*SELECTED TEXT:*
============

This article reuses a lot of materials from the references. Please see the references for more details on ELBO.

Given a probability distribution density $p(X)$ and a latent variable $Z$, we have the marginalization of the join probability being

$$\int dZ p(X, Z) = p(X).$$

## Using Jensen’s Inequality

In many models, we are interested in the log probability density $\log p(X)$ which can be decomposed using an auxillary density of the latent variable $q(Z)$,

\begin{align} \log p(X) =& \log \int dZ p(X, Z) \\ =& \log \int dZ p(X, Z) \frac{q(Z)}{q(Z)} \\ =& \log \int dZ q(Z) \frac{p(X, Z)}{q(Z)} \\ =& \log \mathbb E_q \left[ \frac{p(X, Z)}{q(Z)} \right]. \end{align}

shows that

$$\log \mathbb E_q \left[ \frac{p(X, Z)}{q(Z)} \right] \geq \mathbb E_q \left[ \log\left(\frac{p(X, Z)}{q(Z)}\right) \right],$$

as $\log$ is a concave function.

Applying this inequality, we get

\begin{align} \log p(X) =& \log \mathbb E_q \left[ \frac{p(X, Z)}{q(Z)} \right] \\ \geq& \mathbb E_q \left[ \log\left(\frac{p(X, Z)}{q(Z)}\right) \right] \\ =& \mathbb E_q \left[ \log p(X, Z)- \log q(Z) \right] \\ =& \mathbb E_q \left[ \log p(X, Z) \right] - \mathbb E_q \left[ \log q(Z) \right] . \end{align}

Uing the definition of entropy and cross entropy, we know that

$$H(q(Z)) = - \mathbb E_q \left[ \log q(Z) \right]$$

is the entropy of $q(Z)$ and

$$H(q(Z);p(X,Z)) = -\mathbb E_q \left[ \log p(X, Z) \right]$$

is the cross entropy. For convinence, we denote

$$L = \mathbb E_q \left[ \log p(X, Z) \right] - \mathbb E_q \left[ \log q(Z) \right] = - H(q(Z);p(X,Z)) + H(q(Z)),$$

which is called the evidence lower bound (ELBO) as

$$\log p(X) \geq L.$$

## KL Divergence

In a latent variable model, we might need to calculate the posterior $p(Z|X)$. When this is intractable, we find an approximation $q(Z|\theta)$ where $\theta$ is the parametrization such as neural network parameters. To make sure we have a good approximation of the posterior, we find the KL divergence of $q(Z|\theta)$ and $p(Z|X)$.

============

*EXPLORE THE MATERIAL:*
[a] List, in order, all the displayed formulas in the ELBO article that stand between the words "we know that" and the heading "KL Divergence".
[b] In one to three sentences, explain when the ELBO article turns to an approximation $q(Z|\theta)$ and why it then finds the KL divergence of $q(Z|\theta)$ and $p(Z|X)$.

*GIVEN RECORDS:*
============

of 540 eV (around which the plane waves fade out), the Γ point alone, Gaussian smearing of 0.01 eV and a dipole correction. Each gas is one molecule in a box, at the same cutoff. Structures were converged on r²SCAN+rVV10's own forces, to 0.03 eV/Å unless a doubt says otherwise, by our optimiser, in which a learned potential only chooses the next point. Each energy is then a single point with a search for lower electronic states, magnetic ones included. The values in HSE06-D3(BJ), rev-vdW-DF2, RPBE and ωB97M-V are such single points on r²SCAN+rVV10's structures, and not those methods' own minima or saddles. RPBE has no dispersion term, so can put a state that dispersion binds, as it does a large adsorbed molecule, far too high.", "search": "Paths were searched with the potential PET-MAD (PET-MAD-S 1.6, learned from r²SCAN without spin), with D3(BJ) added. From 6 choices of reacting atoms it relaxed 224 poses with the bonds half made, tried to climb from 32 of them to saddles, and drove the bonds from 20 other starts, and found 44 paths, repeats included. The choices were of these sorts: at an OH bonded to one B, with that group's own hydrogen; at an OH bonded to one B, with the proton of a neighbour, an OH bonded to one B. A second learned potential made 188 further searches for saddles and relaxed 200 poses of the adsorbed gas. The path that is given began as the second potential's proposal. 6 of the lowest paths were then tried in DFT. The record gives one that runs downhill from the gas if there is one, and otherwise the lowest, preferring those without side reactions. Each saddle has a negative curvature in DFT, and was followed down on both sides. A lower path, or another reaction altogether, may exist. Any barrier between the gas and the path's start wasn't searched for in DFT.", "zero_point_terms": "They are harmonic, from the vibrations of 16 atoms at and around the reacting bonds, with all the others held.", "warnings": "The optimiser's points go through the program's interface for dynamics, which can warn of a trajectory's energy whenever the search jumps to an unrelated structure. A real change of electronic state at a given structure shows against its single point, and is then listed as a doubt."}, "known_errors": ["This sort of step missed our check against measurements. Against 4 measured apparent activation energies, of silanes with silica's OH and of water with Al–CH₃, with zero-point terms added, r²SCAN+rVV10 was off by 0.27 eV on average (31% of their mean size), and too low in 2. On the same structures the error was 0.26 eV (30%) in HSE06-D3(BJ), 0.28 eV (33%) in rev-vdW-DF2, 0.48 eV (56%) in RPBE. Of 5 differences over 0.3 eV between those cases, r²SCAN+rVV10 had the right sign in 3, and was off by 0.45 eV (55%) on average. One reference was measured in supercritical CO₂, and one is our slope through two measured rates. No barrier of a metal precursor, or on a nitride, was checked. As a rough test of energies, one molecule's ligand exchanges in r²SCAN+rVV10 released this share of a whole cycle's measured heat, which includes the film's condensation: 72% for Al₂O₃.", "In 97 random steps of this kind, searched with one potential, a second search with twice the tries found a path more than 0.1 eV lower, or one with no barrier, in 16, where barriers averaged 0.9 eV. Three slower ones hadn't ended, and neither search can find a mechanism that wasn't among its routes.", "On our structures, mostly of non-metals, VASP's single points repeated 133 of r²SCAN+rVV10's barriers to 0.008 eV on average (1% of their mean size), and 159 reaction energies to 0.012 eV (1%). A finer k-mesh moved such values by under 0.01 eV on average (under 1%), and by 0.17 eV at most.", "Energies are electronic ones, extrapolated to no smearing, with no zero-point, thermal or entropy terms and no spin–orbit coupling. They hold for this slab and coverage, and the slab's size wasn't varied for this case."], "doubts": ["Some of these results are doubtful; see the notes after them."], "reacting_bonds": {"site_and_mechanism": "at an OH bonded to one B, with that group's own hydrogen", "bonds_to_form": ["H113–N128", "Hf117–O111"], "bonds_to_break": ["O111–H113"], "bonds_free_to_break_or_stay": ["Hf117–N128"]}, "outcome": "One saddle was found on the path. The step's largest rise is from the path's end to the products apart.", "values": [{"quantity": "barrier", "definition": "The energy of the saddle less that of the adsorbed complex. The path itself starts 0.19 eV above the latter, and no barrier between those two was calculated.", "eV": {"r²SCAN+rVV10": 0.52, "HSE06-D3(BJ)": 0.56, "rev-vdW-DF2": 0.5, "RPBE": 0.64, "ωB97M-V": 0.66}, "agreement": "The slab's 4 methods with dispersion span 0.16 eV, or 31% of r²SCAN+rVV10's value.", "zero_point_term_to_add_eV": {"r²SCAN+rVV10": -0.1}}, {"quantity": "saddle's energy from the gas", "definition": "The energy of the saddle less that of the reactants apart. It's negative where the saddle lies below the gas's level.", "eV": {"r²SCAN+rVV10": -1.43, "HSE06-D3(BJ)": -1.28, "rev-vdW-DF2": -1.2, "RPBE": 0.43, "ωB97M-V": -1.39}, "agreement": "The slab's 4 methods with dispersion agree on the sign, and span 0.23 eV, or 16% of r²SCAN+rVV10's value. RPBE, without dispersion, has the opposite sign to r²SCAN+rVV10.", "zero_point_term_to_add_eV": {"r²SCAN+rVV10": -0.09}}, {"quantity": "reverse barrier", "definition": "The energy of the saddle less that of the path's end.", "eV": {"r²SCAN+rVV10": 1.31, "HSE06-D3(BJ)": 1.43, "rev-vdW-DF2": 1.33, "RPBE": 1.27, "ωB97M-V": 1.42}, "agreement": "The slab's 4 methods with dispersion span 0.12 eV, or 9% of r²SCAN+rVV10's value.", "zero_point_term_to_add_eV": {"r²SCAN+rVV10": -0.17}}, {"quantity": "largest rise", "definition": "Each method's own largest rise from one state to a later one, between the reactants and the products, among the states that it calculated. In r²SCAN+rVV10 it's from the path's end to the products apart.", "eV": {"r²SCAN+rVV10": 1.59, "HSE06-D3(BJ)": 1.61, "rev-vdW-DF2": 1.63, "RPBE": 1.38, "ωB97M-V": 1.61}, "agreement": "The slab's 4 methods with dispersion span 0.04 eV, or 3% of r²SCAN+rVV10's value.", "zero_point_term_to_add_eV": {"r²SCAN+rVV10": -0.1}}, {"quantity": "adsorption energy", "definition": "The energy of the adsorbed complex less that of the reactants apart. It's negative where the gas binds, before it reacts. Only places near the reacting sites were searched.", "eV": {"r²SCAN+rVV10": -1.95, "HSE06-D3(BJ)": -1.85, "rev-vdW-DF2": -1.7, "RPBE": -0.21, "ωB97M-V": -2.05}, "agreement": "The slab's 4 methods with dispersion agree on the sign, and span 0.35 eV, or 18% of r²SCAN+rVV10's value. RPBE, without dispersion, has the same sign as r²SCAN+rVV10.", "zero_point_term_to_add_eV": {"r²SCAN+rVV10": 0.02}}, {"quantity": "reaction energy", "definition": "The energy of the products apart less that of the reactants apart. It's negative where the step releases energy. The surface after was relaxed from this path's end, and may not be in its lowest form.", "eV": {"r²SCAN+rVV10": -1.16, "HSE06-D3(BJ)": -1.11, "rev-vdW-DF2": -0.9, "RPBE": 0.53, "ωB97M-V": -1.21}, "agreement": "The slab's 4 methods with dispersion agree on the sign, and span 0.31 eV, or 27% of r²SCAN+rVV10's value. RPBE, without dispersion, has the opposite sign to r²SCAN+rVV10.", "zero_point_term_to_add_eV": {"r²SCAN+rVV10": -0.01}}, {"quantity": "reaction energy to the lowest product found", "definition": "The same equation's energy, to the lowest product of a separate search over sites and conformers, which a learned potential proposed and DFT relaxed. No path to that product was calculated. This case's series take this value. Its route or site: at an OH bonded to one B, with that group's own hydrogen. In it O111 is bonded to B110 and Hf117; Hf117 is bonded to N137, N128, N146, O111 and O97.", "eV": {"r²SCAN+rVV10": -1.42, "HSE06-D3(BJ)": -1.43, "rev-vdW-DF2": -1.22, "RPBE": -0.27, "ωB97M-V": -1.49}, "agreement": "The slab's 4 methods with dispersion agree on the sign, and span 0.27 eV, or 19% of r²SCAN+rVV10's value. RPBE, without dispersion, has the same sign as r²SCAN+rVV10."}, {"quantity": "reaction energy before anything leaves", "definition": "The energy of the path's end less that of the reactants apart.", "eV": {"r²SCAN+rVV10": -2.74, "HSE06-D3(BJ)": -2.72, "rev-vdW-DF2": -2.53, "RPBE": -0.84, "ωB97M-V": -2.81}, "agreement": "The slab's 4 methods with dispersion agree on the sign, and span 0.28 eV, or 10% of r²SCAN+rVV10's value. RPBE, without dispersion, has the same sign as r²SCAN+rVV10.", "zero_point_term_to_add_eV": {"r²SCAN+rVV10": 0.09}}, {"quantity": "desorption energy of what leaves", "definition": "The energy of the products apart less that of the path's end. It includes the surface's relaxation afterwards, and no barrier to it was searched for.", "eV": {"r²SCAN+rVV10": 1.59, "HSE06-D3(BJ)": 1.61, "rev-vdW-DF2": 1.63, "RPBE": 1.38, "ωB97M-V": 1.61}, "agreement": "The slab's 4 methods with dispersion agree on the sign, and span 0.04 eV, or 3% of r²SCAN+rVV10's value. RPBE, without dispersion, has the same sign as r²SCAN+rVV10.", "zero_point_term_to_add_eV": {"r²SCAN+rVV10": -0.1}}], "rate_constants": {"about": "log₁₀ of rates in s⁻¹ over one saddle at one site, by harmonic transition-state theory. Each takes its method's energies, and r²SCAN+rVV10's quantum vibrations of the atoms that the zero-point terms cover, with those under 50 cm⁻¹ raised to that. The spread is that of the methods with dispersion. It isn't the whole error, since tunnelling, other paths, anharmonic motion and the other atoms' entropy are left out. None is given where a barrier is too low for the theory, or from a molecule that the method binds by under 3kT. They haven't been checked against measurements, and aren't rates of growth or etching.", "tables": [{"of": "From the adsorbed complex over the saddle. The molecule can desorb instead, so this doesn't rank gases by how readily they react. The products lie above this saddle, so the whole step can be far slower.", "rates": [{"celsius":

============

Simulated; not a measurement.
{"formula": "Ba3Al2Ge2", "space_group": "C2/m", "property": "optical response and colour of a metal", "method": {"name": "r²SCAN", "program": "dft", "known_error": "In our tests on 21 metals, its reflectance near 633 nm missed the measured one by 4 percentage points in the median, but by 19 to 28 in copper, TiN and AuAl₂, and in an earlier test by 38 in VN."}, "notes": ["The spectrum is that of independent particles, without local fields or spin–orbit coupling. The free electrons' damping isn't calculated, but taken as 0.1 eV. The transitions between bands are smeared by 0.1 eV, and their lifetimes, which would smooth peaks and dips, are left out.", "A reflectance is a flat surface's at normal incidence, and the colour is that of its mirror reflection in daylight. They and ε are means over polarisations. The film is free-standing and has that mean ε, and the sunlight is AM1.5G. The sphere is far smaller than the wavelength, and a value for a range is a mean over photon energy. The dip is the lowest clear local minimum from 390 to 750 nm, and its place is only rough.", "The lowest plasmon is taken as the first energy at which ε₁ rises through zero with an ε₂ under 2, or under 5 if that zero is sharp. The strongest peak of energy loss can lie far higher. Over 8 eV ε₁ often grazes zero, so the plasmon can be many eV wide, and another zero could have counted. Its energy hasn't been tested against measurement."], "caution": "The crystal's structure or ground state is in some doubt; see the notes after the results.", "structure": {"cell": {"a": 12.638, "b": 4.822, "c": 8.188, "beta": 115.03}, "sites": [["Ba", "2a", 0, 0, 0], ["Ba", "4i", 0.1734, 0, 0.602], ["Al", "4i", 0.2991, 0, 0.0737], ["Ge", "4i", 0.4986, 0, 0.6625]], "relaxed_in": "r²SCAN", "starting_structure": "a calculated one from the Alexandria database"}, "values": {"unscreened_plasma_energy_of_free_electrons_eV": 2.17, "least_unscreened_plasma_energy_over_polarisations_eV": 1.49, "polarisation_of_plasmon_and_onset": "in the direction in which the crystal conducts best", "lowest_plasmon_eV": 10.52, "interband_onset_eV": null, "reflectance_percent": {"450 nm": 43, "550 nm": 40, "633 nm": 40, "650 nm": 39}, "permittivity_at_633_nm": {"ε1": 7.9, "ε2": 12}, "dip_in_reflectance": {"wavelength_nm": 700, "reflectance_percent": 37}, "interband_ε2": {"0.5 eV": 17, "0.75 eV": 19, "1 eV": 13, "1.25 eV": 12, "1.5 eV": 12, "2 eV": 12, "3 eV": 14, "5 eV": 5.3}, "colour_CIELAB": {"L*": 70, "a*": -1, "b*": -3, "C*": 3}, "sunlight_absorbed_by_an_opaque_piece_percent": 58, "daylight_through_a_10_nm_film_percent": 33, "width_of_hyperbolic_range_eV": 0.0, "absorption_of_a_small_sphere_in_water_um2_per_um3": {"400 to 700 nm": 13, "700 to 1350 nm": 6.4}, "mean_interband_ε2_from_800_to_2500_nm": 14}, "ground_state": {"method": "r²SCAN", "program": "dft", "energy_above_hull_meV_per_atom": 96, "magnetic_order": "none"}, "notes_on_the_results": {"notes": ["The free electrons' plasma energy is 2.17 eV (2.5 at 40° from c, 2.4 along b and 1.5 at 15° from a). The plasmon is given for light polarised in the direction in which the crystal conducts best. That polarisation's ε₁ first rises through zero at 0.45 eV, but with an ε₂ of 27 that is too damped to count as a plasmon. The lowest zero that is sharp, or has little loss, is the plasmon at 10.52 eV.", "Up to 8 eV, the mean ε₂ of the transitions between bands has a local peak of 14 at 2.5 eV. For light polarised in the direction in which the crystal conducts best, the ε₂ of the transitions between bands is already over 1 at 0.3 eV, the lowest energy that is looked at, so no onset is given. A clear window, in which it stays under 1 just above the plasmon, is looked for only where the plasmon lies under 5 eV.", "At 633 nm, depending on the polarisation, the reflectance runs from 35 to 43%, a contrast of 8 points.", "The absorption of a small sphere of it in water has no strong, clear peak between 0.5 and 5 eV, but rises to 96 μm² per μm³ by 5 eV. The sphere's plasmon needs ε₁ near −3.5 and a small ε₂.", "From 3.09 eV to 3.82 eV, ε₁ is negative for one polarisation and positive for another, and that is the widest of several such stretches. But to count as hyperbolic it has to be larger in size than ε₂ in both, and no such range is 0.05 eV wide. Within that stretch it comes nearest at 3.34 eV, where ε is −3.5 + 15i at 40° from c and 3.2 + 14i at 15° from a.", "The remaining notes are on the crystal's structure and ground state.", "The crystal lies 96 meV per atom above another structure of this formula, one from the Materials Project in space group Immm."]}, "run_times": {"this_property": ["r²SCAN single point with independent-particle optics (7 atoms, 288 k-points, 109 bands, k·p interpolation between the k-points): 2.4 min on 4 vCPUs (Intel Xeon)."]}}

============

*ACTIVITY ANSWERS:*
[a]
- $$H(q(Z)) = - \mathbb E_q \left[ \log q(Z) \right]$$
- $$H(q(Z);p(X,Z)) = -\mathbb E_q \left[ \log p(X, Z) \right]$$
- $$L = \mathbb E_q \left[ \log p(X, Z) \right] - \mathbb E_q \left[ \log q(Z) \right] = - H(q(Z);p(X,Z)) + H(q(Z)),$$
- $$\log p(X) \geq L.$$

[b] The approximation $q(Z|\theta)$ is used when calculating the posterior $p(Z|X)$ is intractable. The KL divergence of $q(Z|\theta)$ and $p(Z|X)$ is then found to make sure that the approximation of the posterior is a good one.